§ **Your task**
Find the line containing "Crystal & Symmetry" in the entries below. Restate it and each line after it, word for word, up to and including the line containing "potential) & 52 & - \\".

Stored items

Calculated properties

1. Ba3Ho2Cu2PtO10 (space group C2/m), at 600 K: DFT-r2SCAN phonon thermal conductivity 2.0 W/(m K), lattice thermal conductivity κl in the absence of isotopic disorder 2.0 W/(m K), κL at 100 nm grain size 1.7 W/(m K), lattice thermal diffusivity (D_lat) 0.74 mm²/s, CV per unit volume 2.76 MJ/(m³ K), anharmonic phonon line width in % of frequency (heat-capacity-weighted average) 4.8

According to r2SCAN, triclinic Nb1 O8 Ta2 W1 [#2] has a volume of 12 Å³ per atom.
Computed values

AlGaAs2 (Cm) was studied in PBEsol+D3, where its energy of mixing ΔE_mix (reference states: GaAs and AlAs, both in space group P63mc) equals 3.017 meV/atom.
| Compound | Space group | System | Method | Remark | Result | experiment |
|---|---|---|---|---|---|---|
| rock salt ZrC | - | - | MACE-MPA-0 (machine-learned potential) | - | V/N 13 Å^3/atom | volume 12.98 Å³/atom (298 K, diffraction) |
| ZnCa3F8 | Cmmm | biaxially strained by -1.2% in the (100) plane | DFT (PBE) | doubtful | reciprocal of the direction-averaged inverse hole effective mass 3.857 m_0 | - |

Simulation summary

CuPd2Te2 (Ibam) by DFT-r2SCAN -> interband imaginary permittivity ε″ at 3 eV 11, interband imaginary permittivity ε″ at 5 eV 6.3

Computed values

When monoclinic intermetallic Ta5Rh (C2/m) is calculated with GGA-PBEsol, the electronic DOS in a window of about ±0.2 eV centered on the Fermi energy is 0.574 states/eV per atom.
When tetragonal titanium telluride TiTe3 (P4/mmm) is calculated with GGA-PBEsol, the calculated band gap is 0.00 eV.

DFT results

FLiO3S in C2/m, #12, biaxial ε_∥ = -0.75%, (001) plane by DD-RSH-CAM => calculated energy band gap 12.07 eV
Ga2In2SeTe5 in Cm, #8 by HSE06+D3(BJ) => calculated energy band gap 1.05 eV
InN2Sc in R-3m, #166 by PBEsol => elastic constant C13 101.6 GPa, elastic constant C33 358.1 GPa, elastic constant C44 85.69 GPa, polycrystalline Poisson's ratio ν (Hill average) 0.263, isotropic aggregate V_P 7.219 km/s, transverse acoustic velocity v_T in polycrystalline form 4.095 km/s
F3NSr3 in P21/m, #11 by HSE06 (remark: without LO-TO splitting) => ω_max(Γ) 443 cm^-1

First-principles data

monoclinic MnCoP₆ (space group #12) by DFT-r2SCAN => plasma frequency ωp 2.06 eV, Fermi velocity vF (rms) 2.83 ×10⁵ m/s, resistivity–mean free path product (ρλ) 37.4 ×10⁻¹⁶ Ω m², ħω_p,min 1.88 eV, largest intraband plasma frequency 2.20 eV, ρ × λ (best axis) 31.3 ×10⁻¹⁶ Ω m²
monoclinic Au₅ZnAl₂ (space group #15) by DFT-r2SCAN => calculated VBM–CBM gap 0.00 eV
trigonal ZrTaAlC (space group #164) by DFT-r2SCAN => mean Bader charge on zirconium atoms 1.52 e, mean Bader charge on tantalum atoms 1.04 e, mean Bader charge on aluminum atoms -0.48 e, mean Bader charge on carbon atoms -2.08 e
tetragonal NpPd₂Ge₂ (space group #139) by DFT-r2SCAN => calculated VBM–CBM gap 0.00 eV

Crystal & Symmetry & Method & Incompressibility [GPa] & experiment \\
\hline
boron thiophosphate & I-4, No. 82 & PET-OMAD-S (machine-learned potential) & 43 & - \\
ZrSc$_{2}$B$_{6}$ & R-3m, No. 166 & PET-OMAD-S (machine-learned potential) & 194 & - \\
Tc & Fm-3m & PET-OMAD-S (machine-learned potential) & 266 & Tc (hcp, P63/mmc): bulk modulus 281 GPa (polycrystal, 298 K) \\
Ga$_{2}$AlPSb$_{2}$ & I-4m2, No. 119 & PET-OMat-S (machine-learned potential) & 52 & - \\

| compound | symmetry | case | method | remark | result |
|---|---|---|---|---|---|
| low-density a-InGaZnO4 model with ρ = 4.75 g·cm⁻³ | - | O atom (bonded to 1 In, 2 Ga and 1 Zn; 3.86 Å from the defect) at interstitial H (charge -1; as a hydroxyl; nearest metals Ga at 2.4 Å, In at 2.5 Å, In at 2.6 Å, In at 2.8 Å and Ga at 3.0 Å) | LAK on r²SCAN geometries | such values missed their lab check; a learned potential made the glass; it may ionize in a larger cell; metals trap two of the electrons, and in HSE06 such forms are almost never as stable as charge +1; the sign means little, as η is near 1 | ¹⁷O NMR quadrupolar coupling parameter C_Q -3.24 MHz |
| the gas-phase dissociative electron attachment e⁻ + GaMe2(NEt2) → GaMe2 + NEt2⁻ | - | - | r²SCAN-D4//ωB97X-D3(BJ) | not checked against measurements | Eth (thermochemical, 0 K) 2.53 eV |
| fragmentation of adsorbed Co(CO)2 into Co(CO) and CO adspecies on Si-terminated CoSi2(111) | - | - | harmonic transition-state theory on rev-vdW-DF2 | this method missed its lab check on barriers | log10 of the forward rate constant in s⁻¹ at 200 °C 12.1; log10 of the forward rate constant in s⁻¹ at 300 °C 12.2; log10 of the forward rate constant in s⁻¹ at 400 °C 12.3; log10 of the reverse reaction rate per site in s⁻¹ at unit coverages and 300 °C 8.6 |
| monoclinic zirconia | P21/c, monoclinic | fluorine–hydrogen defect pair (F_O–H_i), charge 0, on the O site with 3 Zr at 2.05 to 2.16 Å, atom: O with 4 Zr at 2.08 to 2.30 Å, 4.0 Å from the defect | HSE06 ΔSCF on r²SCAN geometries | such values missed their lab check | O 1s BE shift referenced to the same crystallographic site in the pristine host 0.24 eV; O 1s core-level binding energy shift relative to the average over O sites in the perfect crystal 0.49 eV |
| monoclinic (P21/c) Hf0.5Zr0.5O2 with Mg on 3.12% of the cation sites and compensating vacancies on 1.56% of the O sites | - | clamped to the polar phase's (111) plane at -2% biaxial strain, in its own lowest orientation, one quasi-random Zr16Hf15MgO63 cell | r²SCAN+rVV10 | the monoclinic phase is strongly distorted | mass density 7.808 g/cm^3; effective frequency of the polar lattice vibrations 304 cm⁻¹ |
| ZnSe (zinc selenide) | - | ruthenium dopant on a zinc site (Ru_Zn) | r²SCAN with HSE06 band edges | such peaks were too low in GaN | emission maximum assuming radiative electron capture by a center of charge +1 1.01 eV |
| gas-phase reaction La(nPr)3 → LaH(nPr)2 + propene | - | - | PBE0-D3(BJ) | not checked against measurements; the saddle lies below the separated products | one-step enthalpic barrier at 298 K 79.6 kJ mol⁻¹; one-step activation entropy at 298 K and 1 bar 5 J/(mol K) |
| Al0.67Sc0.33N (wurtzite), Ca content 2.08% and Ti content 2.08% of cation sites | - | zero stress, single Al30Sc16TiCaN48 SQS, monodomain state | DFT-HSE06 | not checked against measurements | piezoelectric stress constant e33 2.62 C m⁻²; piezoelectric stress constant e31 -0.68 C m⁻²; piezoelectric stress constant e15 -0.23 C m⁻²; substrate-clamped piezoelectric coefficient (e31,f) -2.46 C m⁻² |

DFT results

| Crystal | Space group | Functional | Formation enthalpy [eV atom⁻¹] |
|---|---|---|---|
| MgIn₂S₄ | R-3m | r2SCAN+rVV10 | -1.0 |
Pb4SSe3 in P4/mmm, -1.5% uniaxial strain along [001]
functional: PBEsol
volume per atom: 27.4 Å³ per atom

LaMnSi2 in Cmcm, -1% biaxial strain in the (100) plane
functional: PBEsol
lattice parameter a: 4.145 Å
length of lattice vector b: 17.34 Å
cell length c: 3.952 Å
density ρ: 5.847 g/cm^3
mean nearest-neighbour (NN) spacing: 2.525 Å
min. La–1NN distance: 3.084 Å
observed: LaMnSi2 (Cmcm): a = 4.191, b = 17.68, c = 4.073 Å (293 K, diffraction, on the paper's own axes)

ordered CdS₀.₂₅Se₀.₂₅Te₀.₅ in Pm, (001) in-plane biaxial strain of -1.5%
functional: PET-OMat-S (machine-learned potential)
strain energy per atom: 2.737 meV per atom
average in-plane stress (σxx + σyy)/2 (tensile > 0): -0.914 GPa

ordered CdS₀.₅Se₀.₅ in R3m
functional: r2SCAN
lowest zone-center optical phonon frequency (negative if imaginary): 27.99 cm⁻¹

alpha-GeTe in R3m, (0001) in-plane biaxial strain of +1.5%
functional: PBE
harmonic mean of the directional hole effective masses: 0.248 m0
strain energy per atom: 3.264 meV per atom
average in-plane stress (σxx + σyy)/2 (tensile > 0): 1.273 GPa
observed: GeTe (R3m): hole mass 0.3 m_e (2e+20 carriers per cm³, density-of-states)

CdCaOTe in Cmcm, keeping the SrCdOTe lattice
functional: rev-vdW-DF2
mean nearest-neighbour (NN) spacing: 2.500 Å
mean bond length between the Ca site and its 4 nearest neighbours: 2.887 Å

BiCs₃Cl₆ in Fm-3m
functional: LDA
calculated lowest direct band-gap energy E_dir: 3.678 eV

VCsO₂ in P4/mmm
functional: PBE
remark: not the ground state
magnetic moment per atom: 0.63 Bohr magnetons per atom

B1 MgSe, (111) in-plane biaxial strain of +1.2%
functional: PBE+D4
strain energy per atom: 2.620 meV per atom
average in-plane stress (σxx + σyy)/2 (tensile > 0): 1.649 GPa

InS, two-dimensional crystal, keeping the InSe lattice
functional: LDA
electron affinity χ: 5.09 eV

TiCaO₃ in P4mm
functional: HSE06
calculated energy band gap: 3.91 eV
observed: TiCaO3 (perovskite): band gap 3.5 eV (approximate value)

ordered In₀.₅Al₀.₅GaO₃ in Cm, +3.6% strain applied along the [100] axis
functional: PBEsol
volume per atom: 10.8 Å³ per atom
Simulation summary

With VASP (PBE), we obtain for a dilute solid solution of magnesium in aluminum held at 230 °C and +0.4 GPa (remark: positive pressure is hydrostatic tension) an activation energy for vacancy–solute exchange of 0.423 eV, an impurity relaxation volume of 5.06 Å³, an attempt frequency (ν*) of 5.24 THz and a log₁₀ solute diffusivity (cm²/s) of -13.37.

Simulation summary

| Formula | Symmetry | System | Functional | Remark | Result |
|---|---|---|---|---|---|
| ScInS3 | Cmc2_1, #36 | S on the In site (S_In) | r2SCAN+rVV10 with HSE06 band edges | - | zero-phonon line (ZPL) for electron capture at q = 0 1.54 eV; Franck-Condon shift dFC for capture of an electron by a center of charge 0 0.69 eV; mean phonon energy of the q → q − 1 electron-capture transition with q = 0 26 meV; Huang–Rhys factor (lower bound) for electron capture in the 0 charge state 26.3; classical NMP barrier (e⁻ capture, initial charge state 0) 0.27 eV; emission peak energy for radiative electron capture in charge state 0 0.86 eV |
| NiSi64 | P-43m | (111) surface, ending in Ni over 16 Si, from the bulk band edges | r²SCAN | - | ionisation energy 5.1 eV |
| hexagonal GaN | - | Sc-Zn pair (Sc_Ga–Zn_Ga) | HSE | - | net spin moment at charge 0 1 μB; net spin moment at charge -1 0 μB |
| monoclinic ZrO2 | P21/c | Ca on Zr's site next to Ga on Zr's site | HSE | the host may rearrange around Ca_Zr–Ga_Zr(0); the host may rearrange around Ca_Zr(0) | binding energy (isolated defects minus complex) for Ca_Zr⁰ + Ga_Zr⁰ ⇌ (Ca_Zr–Ga_Zr)⁰ 1.04 eV |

§ **Result of the exercise**
Crystal & Symmetry & Method & Incompressibility [GPa] & experiment \\
\hline
boron thiophosphate & I-4, No. 82 & PET-OMAD-S (machine-learned potential) & 43 & - \\
ZrSc$_{2}$B$_{6}$ & R-3m, No. 166 & PET-OMAD-S (machine-learned potential) & 194 & - \\
Tc & Fm-3m & PET-OMAD-S (machine-learned potential) & 266 & Tc (hcp, P63/mmc): bulk modulus 281 GPa (polycrystal, 298 K) \\
Ga$_{2}$AlPSb$_{2}$ & I-4m2, No. 119 & PET-OMat-S (machine-learned potential) & 52 & - \\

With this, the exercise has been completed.